In Body Sculpture (2000), which consists of a piece of gym equipment covered in chewing gum, not only are there numerous assertions about the body and the hubris underpinning it, but also, the piece casts an ironic glance at the working processes of other artists, such as Matthew Barney, in the sense that it disallows the work from being either mythologised or from functioning symbolically, rather, returning them always to the uses of desire. It’s that desire is always present, before any symbolic dimension, is that it?
In this particular project, an association with the work of Matthew Barney is inevitable because of the materials and objects with which I’ve chosen to work. But I’m not interested in the mythologisation of the materials themselves. Rather, I’m concerned that these should be understood for what they signify, and for the way in which they’re put to everyday use. I’m more concerned with the change in meaning that the object undergoes through the signification of its cladding, than with unleashing a scatology of the senses. Here, desire erupts as something pre-existing that exceeds the choice of objects or the choice of materials, in order to then be given back to the viewer.

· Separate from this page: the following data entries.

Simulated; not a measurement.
{"formula": "Al5As3S3", "space_group": "Pmm2", "property": "point defect", "of": {"defect": "Pr on Al's site", "site": ["Al", "2g", 0, 0.3462, 0.0311]}, "method": {"name": "HSE06 supercell at one k-point, with the atoms held where r²SCAN left them after a search in PBEsol, and corrected for its size, with the 4f electrons of Pr held in the core, as many as Pr³⁺ has", "program": "VASP 6.6.1, with our DFT code for the band gap and the permittivities, and pydefect 0.10.1 for the correction", "known_error": "This sort of defect wasn't checked systematically, but donors' levels deeper than 0.1 eV were 0.3 eV from measured ones on average, and anion vacancies' 0.5 eV; any level at which the 4f shell of Pr gains or loses an electron is missing, and so is any charge that needs one; it binds localised holes less deeply than our study in r²SCAN, by up to 2 eV in the widest gaps."}, "notes": ["The 4f electrons of Pr are held in the core, so any band edge, level or trapping that they would bring is left out.", "An electron that might trap itself beside it wasn't sought. Only the nearest neighbours are listed, so longer bonds may be left out.", "The remaining notes are on the crystal's structure and ground state.", "The gap in r²SCAN is typically 20 to 30% too narrow, by our tests."], "structure": {"cell": {"a": 3.878, "b": 11.617, "c": 5.583}, "sites": [["Al", "1a", 0, 0, 0], ["Al", "2g", 0, 0.3462, 0.0311], ["Al", "2h", 0.5, 0.1755, 0.5045], ["As", "1c", 0.5, 0, 0.2621], ["As", "2g", 0, 0.178, 0.7641], ["S", "1b", 0, 0.5, 0.8066], ["S", "2h", 0.5, 0.3367, 0.2687]], "relaxed_in": "r²SCAN", "starting_structure": "a calculated one, made by putting other elements into a structure from the Materials Project or the Crystallography Open Database and relaxing it with the learned potential PET-OMat"}, "values": {"host_band_gap_eV": 2.31, "stable_charges": [0], "transition_levels": []}, "ground_state": {"method": "r²SCAN", "program": "our DFT code", "energy_above_hull_meV_per_atom": 25, "magnetic_order": "none"}, "notes_on_the_results": {"notes": ["Charges from +2 to −2 were calculated, in a supercell of 55 atoms whose images lie 9.6 Å apart. There, at one mean-value k-point, away from Γ, VASP relaxed 19 defect structures with PBEsol, and then, with r²SCAN, the best at each charge that the defect held. A relaxation stops, often at its first step in the second functional, once it is predicted to gain under 4 meV more in the first or 8 meV in the second, and that gain is counted. One that runs out of steps may have up to 50 meV left. The size correction (after Kumagai and Oba) uses a static permittivity of 8.0 to 9.6 by axis. Of three sites it is on the one that is lowest at a charge of 0, by 1.60 and 2.03 eV in PBEsol. Its other charges were started only there, and on another site its levels may differ.", "VASP then ran HSE06 on four of the defect's structures and on the perfect cell, with the atoms held. Those are the states that were stable in r²SCAN or might become so, and the hybrid hasn't tested any other charge. The valence-band top is the perfect cell's highest level, moved by r²SCAN's step from its k-point to the true top, and the gap of 2.3 eV is HSE06's by our DFT code.", "The defect is neutral at every Fermi level, with no level found in the gap. No positive state was found to be stable in the gap (though the crossing (+1/0) lies only 0.26 eV inside the valence band). No negative state was found to be stable in the gap (though the crossing (0/−2) lies only 0.10 eV inside the conduction band).", "Counting from the valence-band top, the study from r²SCAN's energies, in the same gap, has (+1/0) at 0.07 eV. That study's energy at a charge of +1 isn't plain r²SCAN's, whose self-interaction tends to spread a carrier. The trapped hole's energy is taken from its orbital, as calculated in the same structure without that carrier.", "At a charge of 0, it has 3 S at 2.66 to 2.74 Å, where Al had 3 S at 2.18 to 2.35 Å and 1 As at 2.46 Å (of which 1 As is now 3.42 Å away), and lies 1.4 Å off the site."]}, "run_times": {"this_property": ["Our DFT code, r²SCAN single point (11 atoms, 32 k-points): 7 s on 4 vCPUs (AMD EPYC).", "Our DFT code, HSE06 single point with band energies (11 atoms, 32 k-points, bands at 4 k-points): 83 s on 16 vCPUs (AMD EPYC).", "Our DFT code, r²SCAN single point with band energies (11 atoms, 72 k-points, bands at 4 k-points): 14 s on 4 vCPUs (AMD EPYC).", "Our DFT code, r²SCAN DFPT Γ-point phonons, permittivity and Born charges with their ground state (11 atoms, 64 k-points, further k-points of its own for the field's response): 47 s on 16 vCPUs (AMD EPYC).", "pydefect, finite-size charge corrections, 22 runs: 2 to 4 s each on 4 vCPUs, summing to 54 s.", "Its runs, timed or not, include those on the perfect crystal, and the semilocal search for the defect's structures."]}}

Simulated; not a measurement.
{"formula": "Sr4Hf3SnO12", "space_group": "P-1", "property": "point defect", "of": {"defect": "Sb on Sn's site"}, "method": {"name": "r²SCAN supercell at one k-point, searched from several starting structures in PBEsol, corrected for its size, and set against HSE06's band edges", "program": "VASP 6.6.1, with our DFT code for the band edges and the permittivity, and pydefect 0.10.1 for the correction"}, "notes": ["Charges from +1 to −1 were calculated, in a supercell of 80 atoms whose images lie 11.5 Å apart. There, at one mean-value k-point, away from Γ, VASP relaxed ten defect structures with PBEsol, and then, with r²SCAN, the best at each charge that the defect held. A relaxation stops, often at its first step in the second functional, once it is predicted to gain under 4 meV more in the first or 8 meV in the second, and that gain is counted. One that runs out of steps may have up to 50 meV left. The size correction (after Kumagai and Oba) uses a static permittivity of 23 to 28 by axis.", "The remaining notes are on the crystal's structure and ground state.", "The gap in r²SCAN is typically 20 to 30% too narrow, by our tests."], "caution": "Some of these results are doubtful; see the notes after them.", "structure": {"cell": {"a": 5.757, "b": 5.779, "c": 8.146, "alpha": 90.03, "beta": 90.02, "gamma": 90.03}, "sites": [["Sr", "2i", 0.0061, 0.5249, 0.2511], ["Sr", "2i", 0.4955, 0.0256, 0.2514], ["Hf", "1a", 0, 0, 0], ["Hf", "1b", 0, 0, 0.5], ["Hf", "1e", 0.5, 0.5, 0], ["Sn", "1h", 0.5, 0.5, 0.5], ["O", "2i", 0.0668, 0.0145, 0.7498], ["O", "2i", 0.215, 0.285, 0.035], ["O", "2i", 0.2227, 0.2787, 0.4638], ["O", "2i", 0.2792, 0.7775, 0.4647], ["O", "2i", 0.2851, 0.7848, 0.0346], ["O", "2i", 0.4323, 0.5134, 0.749]], "relaxed_in": "r²SCAN", "starting_structure": "a guess, made by putting other elements into another crystal's structure, and relaxing or resizing it with learned potentials"}, "values": {"host_band_gap_eV": 5.93, "stable_charges": [1, -1], "transition_levels": [{"charges": "+1/-1", "above_valence_band_eV": 4.32, "below_conduction_band_eV": 1.61}], "formation_energy_with_fermi_level_at_valence_band_top_eV": {"+1": -3.28, "0": 1.37, "-1": 5.36}, "formation_energy_with_fermi_level_in_mid_gap_eV": -0.31, "growth_for_these_energies": {"favours_the_defect": "most", "chemical_potentials_from_elements_at_0_K_eV": {"Sb": -0.06, "Sn": -0.97}, "in_equilibrium_with": ["solid SrHfO₃ from the Materials Project", "solid Sr₂Sb₂O₅ (structure by analogy)", "solid Sr₂Sb₂O₇ from the Materials Project"]}, "capture_of_a_carrier": {"charge_before": -1, "captures": "hole", "zero_phonon_line_eV": 4.0, "relaxation_energy_eV": 1.14, "mean_phonon_energy_meV": 74, "huang_rhys_factor": 15.4, "classical_barrier_to_nonradiative_capture_eV": 1.79, "emission_peak_if_radiative_eV": 2.86, "emission_width_at_300_K_eV": 0.72}}, "ground_state": {"method": "r²SCAN", "program": "our DFT code", "energy_above_hull_meV_per_atom": 0, "magnetic_order": "none"}, "notes_on_the_results": {"notes": ["Aligned by the mean electrostatic potential, HSE06's valence-band top lies 0.75 eV below r²SCAN's, and its conduction-band bottom 0.25 eV above r²SCAN's, whose gap is 4.93 eV with the supercell's settings. These values leave out spin–orbit coupling, which hardly changes the ground state's gap. Unless it is said below, a deep level stays put while those edges move, so its depth changes by that edge's shift.", "The level (+1/−1) takes more than one electron at once (negative U), and there the charge 0 lies 0.32 eV higher.", "At a charge of +1, it has 6 O at 2.00 Å, where Sn had 6 O at 2.07 Å. At a charge of −1, it has 6 O at 2.19 to 2.25 Å, where Sn had 6 O at 2.07 Å.", "At a charge of −1 the defect can capture a hole from the valence-band top, which frees 4.00 eV. The atoms then move, by 2.1 amu^½ Å in mass-weighted distance, and give 1.14 eV to phonons, so the emission peaks at 2.86 eV. Of that relaxation, 0.38 eV is the correction for the cell's size, mostly for the ions' polarisation beyond it. The motion and its forces are only those within the cell. By the forces that set off that motion, the phonons' mean energy is 74 meV, and so the Huang–Rhys factor is 15. That makes the band 0.68 eV wide at half its height in the cold, and 0.72 eV at 300 K. The two states' parabolas cross 1.8 eV up, which is the classical barrier to capture without light. Any error in HSE06's gap passes into these energies. This capture is at the level (0/−1), 4.00 eV above the valence-band top and 1.93 eV below the conduction-band bottom. That isn't among the levels above, since the state at a charge of 0 misses being stable by 0.32 eV where it comes nearest. In that state, with one unpaired electron, it has 6 O at 2.12 Å, where Sn had 6 O at 2.07 Å. Stiff modes rule the phonons' mean energy, so the Huang–Rhys factor is a lower bound. The hole is taken from its band's edge, though by this method it first traps itself in this crystal, by 0.52 eV, which would lower the zero-phonon line by as much. In our tests in GaN, this method's emission peaks were 0.15 to 0.9 eV too low.", "O₂ is taken as no richer than at 1000 K and 1 bar, and all else is at 0 K. With the Fermi level less than 3.28 eV above the valence-band top, or less than 0.56 eV below the conduction-band bottom, its energy is below zero, so it would form until it had pushed the Fermi level back.", "Only the nearest neighbours are listed, so longer bonds may be left out. HSE06 often makes so wide a gap too narrow, by a few tenths of an eV or, in the widest, by over 2 eV, so levels may lie further from one edge or both than is given, and one just inside the true gap may be missed. The edges' error also passes into the formation energies of charged states, and of those with a shallow or localised carrier."], "on_the_method": {"known_error": "Twenty donors' levels were 0.15 eV from measured ones on average, but the seven deeper than 0.1 eV were 0.4 off and the worst 1.4; formation energies were 0.5 eV off for Schottky and Frenkel pairs, nearly all in halides, and a like calculation of neutral oxygen vacancies was 0.8 eV off."}}, "run_times": {"this_property": ["Our DFT code, r²SCAN single point (20 atoms, 36 k-points): 15 s on 4 vCPUs (Intel Xeon).", "Our DFT code, HSE06 single point with band energies (20 atoms, 24 k-points, bands at 2 k-points): 1.9 min on 16 vCPUs (AMD EPYC).", "Our DFT code, r²SCAN single point with band energies (20 atoms, 64 k-points, bands at 4 k-points): 11 s on 16 vCPUs (AMD EPYC).", "Our DFT code, r²SCAN DFPT Γ-point phonons, permittivity and Born charges with their ground state (20 atoms, 36 k-points, further k-points of its own for the field's response): 65 s on 16 vCPUs (AMD EPYC).", "pydefect, finite-size charge corrections, 10 runs: 2 to 3 s each on 4 vCPUs (AMD EPYC), summing to 21 s.", "Its runs, timed or not, include those on the perfect crystal, and any on an element, but not those behind its hull of competing phases."]}}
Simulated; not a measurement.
{"formula": "Fe3Ga", "space_group": "Fm-3m", "property": "the elastic constants, and the bulk, shear and Young's moduli, in a hybrid", "method": {"name": "small strains in a hybrid, starting from the crystal as relaxed in B3LYP", "program": "dft", "run_in": "B3LYP", "in_general": "The crystal is strained slightly along each independent direction, in the hybrid that relaxed it and its own magnetic order. Each cell's atoms are relaxed on a coarse k-mesh, and r²SCAN's change of stress on a fine one corrects for that, except in a magnetic or correlated insulator, or where a strain nearly closes r²SCAN's gap. The moduli are Hill's means at 0 K. The DFT code relaxes the crystal and each strained cell's atoms, and gives the stresses. Our own scripts combine them and fit the constants.", "caveats": ["Those differ slightly, which adds to the error of any difference between the runs, and can by itself fail a check.", "Fe–Ga crystals of this composition are usually body-centred cubic, and only partly ordered. This is their fully ordered form, in Fm-3m, with the same cubic axes."]}, "caution": "Some of these results are doubtful; see the notes after them.", "structure": {"cell": {"a": 5.948}, "sites": [["Fe", "4a", 0, 0, 0], ["Fe", "8c", 0.25, 0.25, 0.25], ["Ga", "4b", 0.5, 0.5, 0.5]], "relaxed_in": "B3LYP", "starting_structure": "a calculated one from the Materials Project"}, "values": {"bulk_modulus_in_GPa": null, "shear_modulus_in_GPa": null, "Young's_modulus_in_GPa": null}, "notes_on_the_results": {"notes": ["There are no reliable elastic constants in B3LYP. A strained cell lies 9.1 meV per atom lower than it would if its stress were linear in the strain, so the stresses give no reliable elastic constants. That can happen where a strain lets an open shell's orbitals or spins settle into another state, or where the crystal is near an instability.", "A linear fit to the stresses all the same gives, in GPa, C₁₁ = 0.1, C₁₂ = 190, C₄₄ = −17.3 (atoms relaxed under strains of about 2%). By those the crystal would be mechanically unstable. These numbers may be far off, and don't count as results."]}, "run_times": {"this_calculation": ["r²SCAN relaxation in a fixed cell for the elastic constants, 3 runs (4 atoms, 18×18×18 k-mesh, spin-polarised): from 19 s (1 step) to 2.8 min (3 steps) on 16 vCPUs, summing to 4.6 min.", "B3LYP relaxation in a fixed cell for the elastic constants, 3 runs (4 atoms, 432 k-points, spin-polarised): from 37 s (1 step) to 7.3 min (3 steps) on 16 vCPUs, summing to 12 min.", "r²SCAN single point for the elastic constants, 5 runs (4 atoms, spin-polarised): from 5 s (432 k-points) to 12 s (9×9×9 k-mesh) on 4 vCPUs (Intel Xeon), summing to 46 s.", "r²SCAN single point for the elastic constants (4 atoms, 18×18×18 k-mesh, spin-polarised): 42 s on 4 vCPUs (Intel Xeon).", "r²SCAN single point for the elastic constants, 2 runs (4 atoms, 18×18×18 k-mesh, spin-polarised): 31 to 47 s each on 16 vCPUs.", "B3LYP single point for the elastic constants, 2 runs (4 atoms, 9×9×9 k-mesh, spin-polarised): 3.7 to 9.2 min each on 16 vCPUs (AMD EPYC).", "Together these used 8.3 vCPU-hours."]}}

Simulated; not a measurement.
{"formula": "Ti4GeSi7", "space_group": "I2_12_12_1", "property": "electric field gradients and quadrupole couplings", "method": {"name": "r²SCAN", "program": "dft", "known_error": "In our tests on 74 crystals, 83 quadrupole couplings of various elements lay typically 10% from the measured ones, and within 25% four times in five, though small ones can be far off."}, "notes": ["The gradients are for atoms at rest. Vzz is the tensor's principal value of largest size. A coupling is the size of eQVzz/h, for the isotope's tabulated quadrupole moment Q (Stone, IAEA, INDC(NDS)-0833, 2021). A site's number counts its element's sites in the structure's order."], "caution": "Some of these results are doubtful; see the notes after them.", "values": {"sites": {"Ti1": {"Vzz_1e21_V_per_m2": 1.55, "asymmetry": 0.32, "Vzz_axis": "along a (along its bonds to Ge and Si)", "isotope": "49Ti", "quadrupole_coupling_size_MHz": 9.26, "highest_NQR_line_MHz": 1.96}, "Ti2": {"Vzz_1e21_V_per_m2": 1.57, "asymmetry": 0.61, "Vzz_axis": "towards a neighbouring Si", "isotope": "49Ti", "quadrupole_coupling_size_MHz": 9.41, "highest_NQR_line_MHz": 1.94}, "Ti3": {"Vzz_1e21_V_per_m2": 1.4, "asymmetry": 0.09, "Vzz_axis": "along a (towards a neighbouring Si)", "isotope": "49Ti", "quadrupole_coupling_size_MHz": 8.33, "highest_NQR_line_MHz": 1.78}, "Ti4": {"Vzz_1e21_V_per_m2": 1.37, "asymmetry": 0.36, "Vzz_axis": "towards a neighbouring Si", "isotope": "49Ti", "quadrupole_coupling_size_MHz": 8.16, "highest_NQR_line_MHz": 1.73}, "Ge": {"Vzz_1e21_V_per_m2": -9.26, "asymmetry": 0.24, "isotope": "73Ge", "quadrupole_coupling_size_MHz": 43.9, "highest_NQR_line_MHz": 7.28}, "Si1": {"Vzz_1e21_V_per_m2": -3.52, "asymmetry": 0.14}, "Si2": {"Vzz_1e21_V_per_m2": -3.21, "asymmetry": 0.18}, "Si3": {"Vzz_1e21_V_per_m2": -3.21, "asymmetry": 0.16}, "Si4": {"Vzz_1e21_V_per_m2": -3.6, "asymmetry": 0.34}}}, "structure": {"cell": {"a": 8.28, "b": 8.553, "c": 9.618}, "sites": [["Ti", "4a", 0.2494, 0, 0.25], ["Ti", "4b", 0.25, 0.5006, 0], ["Ti", "4c", 0, 0.25, 0.3747], ["Ti", "4c", 0, 0.25, 0.8766], ["Ge", "4a", 0.5862, 0, 0.25], ["Si", "4a", 0.9164, 0, 0.25], ["Si", "8d", 0.0894, 0.0015, 0.0031], ["Si", "8d", 0.1624, 0.2509, 0.1257], ["Si", "8d", 0.1633, 0.2461, 0.6218]], "relaxed_in": "r²SCAN", "starting_structure": "an ordered model of a disordered alloy, made by putting other elements into a structure from the Materials Project or the Crystallography Open Database and relaxing it with the learned potential PET-OMat"}, "ground_state": {"method": "r²SCAN", "program": "dft", "energy_above_hull_meV_per_atom": 45, "magnetic_order": "none"}, "notes_on_the_results": {"notes": ["At Ge, Si1, Si2, Si3 and Si4, a coarser mesh of k-points may change the gradient by up to a quarter, or by 0.04 × 10²¹ V/m² where it is small."]}, "run_times": {"this_property": ["r²SCAN single point with electric field gradients, 2 runs (24 atoms): 21 s (288 k-points) and 40 s (576 k-points) on 16 vCPUs (AMD EPYC)."]}}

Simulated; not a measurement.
{"formula": "CeY2PuO8", "space_group": "Pmmm", "property": "Bader charges", "method": {"name": "r²SCAN+U (U = 1 eV on Ce and 1 eV on Pu), with Bader's analysis of the density", "program": "our DFT code", "known_error": "In our tests on over 100 crystals, our DFT code's and VASP's mean charges of an element differed by 0.01 e in the median, and by about 0.3 e at most, in perchlorates, where our DFT code's match a calculation with all the electrons."}, "notes": ["Sites are numbered by element in the order of the structure's list, and are given only where an element's atoms differ by 0.05 e or more.", "A Bader charge is not an oxidation state: in a salt it's usually smaller, and in an alloy it also counts how the atoms share the space.", "Our own script averages the atoms' charges, and gives any maximum of the density on a bond between two like atoms of a non-metal or metalloid to those atoms.", "The values leave out spin–orbit coupling.", "The remaining notes are on the crystal's structure and ground state.", "In our tests on UO₂, CeO₂ and CeF₃, the gap in r²SCAN+U was about 1 to 3 eV too narrow (against the measured gaps in Chen and Kaltsoyannis, J. Phys. Chem. C 126, 11426, 2022; Lukens et al., Chemical Science, 2023; and Itoh et al., Journal of Luminescence, 2009).", "r²SCAN+U can choose the wrong magnetic order, or give one to a crystal that really has none."], "caution": "The crystal's structure or ground state is in some doubt; see the notes after the results.", "values": {"mean_charges_e": {"Ce": 2.42, "Y": 2.27, "Pu": 2.7, "O": -1.21}, "charges_of_unlike_sites_e": {"O1": -1.29, "O2": -1.18, "O3": -1.18}, "mean_basin_volumes_Å3": {"Ce": 15.0, "Y": 11.8, "Pu": 13.5, "O": 12.6}}, "structure": {"cell": {"a": 3.809, "b": 5.351, "c": 7.484}, "sites": [["Ce", "1a", 0, 0, 0], ["Y", "2t", 0.5, 0.5, 0.2529], ["Pu", "1c", 0, 0, 0.5], ["O", "2o", 0.5, 0.2487, 0], ["O", "2p", 0.5, 0.231, 0.5], ["O", "4u", 0, 0.2404, 0.2696]], "relaxed_in": "r²SCAN+U (U = 1 eV on Ce and 1 eV on Pu)", "starting_structure": "a calculated one from the Alexandria database"}, "ground_state": {"method": "r²SCAN+U", "program": "our DFT code", "energy_above_hull_meV_per_atom": 65, "magnetic_order": "antiferromagnetic", "kind_of_order_is_decided_in_this_method": false}, "notes_on_the_results": {"notes": ["The remaining notes are on the crystal's structure and ground state.", "The ground state's moments on plutonium are the spins alone, without the orbital moments that spin–orbit coupling brings. The real moments on plutonium, and their order, may be quite different, or they may vanish.", "The magnetic order is undecided, since the lowest states are too close to rank with confidence.", "The gap depends on the order: in r²SCAN+U and on the same k-points, another state, with a net moment of 2.0 μB per formula unit, has a gap that is 0.19 eV narrower."]}, "run_times": {"this_property": ["Our DFT code, r²SCAN+U single point with Bader charges (24 atoms, 120 k-points, spin-polarised): 69 s on 16 vCPUs (Intel Xeon)."]}}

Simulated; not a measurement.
{"formula": "Cu", "space_group": "Fm-3m", "property": "relaxed structure and ground state", "method": {"name": "vdW-DF-cx", "program": "VASP 6.6.1", "in_general": "The crystal is relaxed with density functional theory in VASP, a plane-wave PAW code, using vdW-DF-cx, a nonlocal van der Waals functional, with spin. DFT starts from a learned potential's guess (PET-MAD or PET-OMat) where that lies near the starting structure, and from the starting structure too where the guess goes far. A few collinear magnetic orders are tried wherever a moment survives, and the relaxation keeps the starting symmetry unless such an order lowers it. All this is at 0 K, for perfectly ordered crystals, without zero-point energy, spin–orbit coupling or a Hubbard U. VASP gives the energies, forces and stresses, and our own optimiser moves the atoms and the cell, with the stress corrected for the finite cutoff."}, "structure": {"cell": {"a": 3.58}, "sites": [["Cu", "4a", 0, 0, 0]], "relaxed_in": "vdW-DF-cx", "starting_structure": "a measured one from the Crystallography Open Database", "before_relaxation": {"space_group": "Fm-3m", "cell": {"a": 3.613}, "sites": [["Cu", "4a", 0, 0, 0]]}}, "values": {"volume_Å3_per_atom": 11.47, "density_g_per_cm3": 9.2, "formation_energy_eV_per_atom": 0.0, "band_gap_eV": 0.0, "magnetic_order": "none"}, "measured": ["Measured at 293 K: a = 3.613 Å (Suh et al., Journal of Materials Science, 1988; COD 9013014). The relaxed volume is 2.7% smaller."], "notes_on_the_results": {"notes": ["Relaxed Cu: space group Fm-3m, 1 atom in the primitive cell, 11.47 Å³ per atom, 9.20 g/cm³", "Neighbours: Cu has 12 Cu at 2.53 Å [cuboctahedron].", "Formation energy: 0.000 eV per atom, from fcc Cu (space group Fm-3m).", "Magnetism: no moments. No lower state came from starting with parallel spins.", "Band gap (vdW-DF-cx): none, so it is a metal. The density of states at the Fermi level, averaged over about 0.1 eV, is 0.30 per eV per atom."]}, "run_times": {"this_calculation": ["VASP, vdW-DF-cx single point, 3 runs (1 atom, light settings): from 7 s (15×15×15 k-mesh) to 16 s (7×7×7 k-mesh, spin-polarised) on 16 vCPUs, summing to 35 s.", "The learned potential PET-OMat, finite-difference Hessian to precondition DFT's relaxation, 2 runs (1 atom): 9 to 10 s each on 4 vCPUs (AMD EPYC).", "VASP, vdW-DF-cx relaxation, 2 runs (1 atom, 3 steps): 22 s (16×16×16 k-mesh) and 33 s (21×21×21 k-mesh) on 16 vCPUs.", "VASP, vdW-DF-cx single point with band energies (1 atom, 16×16×16 k-mesh, bands at 298 k-points): 16 s on 16 vCPUs (Intel Xeon).", "Together these used 30 vCPU-minutes."]}}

Still on this exhibition: there were works with an explicit sexual connotation, others that were more sensory; whichever way, desire was omnipresent and undermined all pretensions at symbolisation, and this was also the case with the way you used gym weights.
With the weights, I was interested in thinking about how desire is contained by social, cultural and political conventions. For instance, the way the American army was able to cohabit with two entirely opposed ideas: on the one hand, that there should be a motto (the motto that lends this work its title) that says that you can be whoever you want to be, so long as no one knows; on the other hand, that you can defend a sexual ideology and at the same time defend the institution that condemns it. It’s about thinking of camouflage not only as something that’s part of military equipment, but also as a mechanism that exists in order that a person might assert himself within the very system that condemns him. I dealt with these questions not only in the weights wrapped in camouflage, which were inscribed with the words “don’t ask, don’t tell, don’t pursue”, but also in Beefcake. Here, in addition to the more overt references to Warhol’s film, there’s a quotation from a magazine, namely the Athletic Model Guild Physique Pictorial from the 1950s, that, in the context of a puritan America, presented itself as a “health and fitness” publication, but it was in fact consumed as an erotic magazine.

In a sense, nothing exists outside of desire itself...
Yes, desire in the sense that it’s here depicted, as something that motivates us.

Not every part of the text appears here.